__Given text__:

*** Block opens ***

Hacker News new | past | comments | ask | show | jobs | submit login
Scribd says: Beat our programmers at a coding challenge (scribd.com)
143 points by jennylin on May 24, 2012 | hide | past | favorite | 107 comments

For anyone that is doing CS at Columbia University or considering CU, if you like these types of coding challenges, definitely look into Professor Ross's Programming and Problem Solving class. It was one of the best CS classes I took at Columbia.

Here is his website: http://www.cs.columbia.edu/~kar/teaching.html

Each semester consists of 4 different open ended programming problems like these. You work as a team to compete against other members of the class. There's no tests and each class is run as an open seminar where people talk about their strategy and implementation and consider the best approach to solving these problems.

This was my favorite from my year: http://www.cs.columbia.edu/~kar/4444f02/node18.html

I wish lecture notes and videos were available for this course...

You might want to check out Peter Norvig's CS212 on Udacity. From what I've seen over the past 6 weeks it's an excellent course problem solving and `good taste` in programming.

Yes, that is already on my list, after I complete the compilers class from Coursera. Although the bad side of these kind of courses is that not all of the domains are interesting to everyone, e.g. I almost fell in sleep when Norvig talked about Poker rules :)

I thought I was the only one who found the Poker part boring.

It always blows my mind how many CS academics have these god-awful mid-90s era webpages.

*** Block closes ***

__What to do__: List every class or course that the forum thread on the Scribd coding challenge identifies by its title, code or subject, and include the teacher, the school or the platform wherever the thread gives it.

__Data provided__:
*** Block opens ***

DFT results

NbFeCoSi [No. 216], -3% uniaxial strain along [110] by CHGNet 0.3.0 (machine-learned potential) => V/N 12.6 Å³/atom
cubic Li2S by PET-OMAD-S+D3(BJ) (machine-learned potential) => Voigt–Reuss–Hill shear modulus 36.66 GPa, aggregate Young's modulus Y (VRH) 86.38 GPa, elastic stiffness constant C11 90.60 GPa, elastic stiffness constant C12 21.75 GPa, elastic stiffness constant C44 38.24 GPa, ν (Hill average) 0.178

*** Block closes ***

__Exercise solution__:
The thread identifies three classes or courses:
- Programming and Problem Solving, Professor Ross's class at Columbia University
- CS212, Peter Norvig's course on Udacity
- The compilers class from Coursera